Indian Land resident Gina Santoro is featured in the 30-second ad, which focuses on the partially built Edenmoor subdivision in northern Lancaster County.
In the ad, paid for by the Spratt campaign, Santoro says, "Mick Mulvaney definitely cheated the taxpayers of Lancaster County when he asked for $30 million to develop this. He promised he would see this project through till the end and he didn't. He lied."
Spratt's campaign ads have blamed the failure of Edenmoor on Mulvaney, saying he secured $30 million in bonds for the community, sold the property for a $7 million profit and then didn't keep promises to stay involved in the project.
Mulvaney said he never made promises to stay involved. He also denies making $7 million in profit, but declines to disclose specific figures.
The Indian Land Republican stresses the bonds were issued on the private market and that taxpayers are not responsible.
Mulvaney produced a stack of documents to show he sold his ownership stake in Edenmoor in 2005 before problems began.
The Spratt campaign held a conference call Monday to discuss the commercial. Santoro told reporters she considers herself a Republican, but contacted the Spratt campaign recently to share her concerns about Edenmoor.
Mulvaney said the commercials are inaccurate and inflammatory.
"The woman said I definitely lied and cheated, I dispute those facts," Mulvaney said. "I've always disputed the amount of money they say I made on this. There is a long list of facts I dispute."

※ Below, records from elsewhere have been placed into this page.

Approximate values: calculated results with some random noise added.

The entry for Be interstitial migration in wurtzite gallium nitride (#186, q = +2) records the approximate r²SCAN migration barrier (within the (0 0 1) plane) as 0.78 eV.
The migration barrier (within the (0 0 1) plane) that approximate HSE06 assigns to O-vacancy-assisted migration of O-site S in rhombohedral lithium tantalate (#161, q = +2) (remark: The lowest form's or the saddle's largest moves, in the smaller cell and then in HSE06, add up to over 0.8 Å, so HSE06's value is less sure) is 1.53 eV.
Approximate HSE06 migration barrier (in all three dimensions) for Mg interstitial migration in zinc-blende ZnSe (#216, q = +2): about 0.9 eV.
Note on Zn-vacancy-assisted migration of Zn-site Ti in wurtzite zinc oxide (#186, q = 0): migration barrier (within the (0 0 1) plane) with approximate HSE06 is 1.3 eV.
The value we adopt for the approximate r²SCAN migration barrier (in all three dimensions) of Sb migration by the interstitial mechanism in Y3Al5O12 (Ia-3d, garnet, charge +5) (remark: In r2SCAN a form with the displaced host atom further from the guest, or the host further rearranged, lies up to 0.6 eV below the lowest compact form) is 2.70 eV.
System: Ta migration by the interstitial mechanism in La2O3 (P-3m1, hexagonal, charge +2, unpaired electrons: 3); functional: approximate r²SCAN; migration barrier (within the (0 0 1) plane): 2.25 eV.
Evaluating the migration barrier (along [0 0 1]) for Cl migration by the interstitial mechanism in ZrSiO4 (I41/amd, zircon-type, charge -1) (remark: In r2SCAN a form with the displaced host atom further from the guest, or the host further rearranged, lies up to 0.5 eV below the lowest compact form) with approximate r²SCAN gives about 0.4 eV.
The approximate HSE06 prediction for the migration barrier (in all three dimensions) of Fe migration by the vacancy mechanism in Sc2O3 (Ia-3, bixbyite, on Sc's site, paired with a vacancy of Sc, charge -3, unpaired electrons: 5) is 2.2 eV.
We consider B interstitial migration in zircon-type hafnium silicate (#141, q = +3), for which the approximate HSE06 migration barrier (along [0 0 1]) is 0.5 eV.
For the migration barrier (in all three dimensions) of Ga migration by the vacancy mechanism in SiC (F-43m, 3C, on Si's site, paired with a vacancy of Si, charge -2, unpaired electrons: 3) (remark: The lowest form has the vacancy as far from the guest as the definition allows, so they may repel, and be kept together only by the definition; If the spin changes on the way, to 1 unpaired electrons, the barrier in r2SCAN could be as low as 3.69 eV; If the spin changes on the way, to 1 unpaired electrons, the barrier in HSE06 could be as low as 3.60 eV), approximate r²SCAN yields about 3.94 eV.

Later Monday, Republicans called attention to the fact that Santoro works for a company that has received help from Spratt's office.
Santoro is director of client services for Todd, Bremer and Lawson, a college loan collections agency. Spratt protected such agencies in a recent legislative battle over the Perkins loan program.
Spratt communications director Nu Wexler said Edenmoor continues to be an issue because it is important to voters. Spratt, of York, seeks a 15th term in the 5th Congressional District.
"It gives some insight into what should be key questions when someone runs for office," said Richards McCrae, chairman of the York County Democratic Party. "What is this person's judgment? Are they trustworthy or are they a hypocrite?"
Today, only 50 Edenmoor residents live on streets surrounded by mounds of dirt and construction debris. The Lancaster County Council approved in February a measure that allowed county attorneys to begin the process of condemning the 60-acre park and EMS station in the community.
In a recent meeting with reporters, Mulvaney pinned the new owner's problems on the collapse of the home construction industry. He said the foreclosure process would allow a new developer to buy the property and resume work.
Herald reporter Matt Garfield contributed.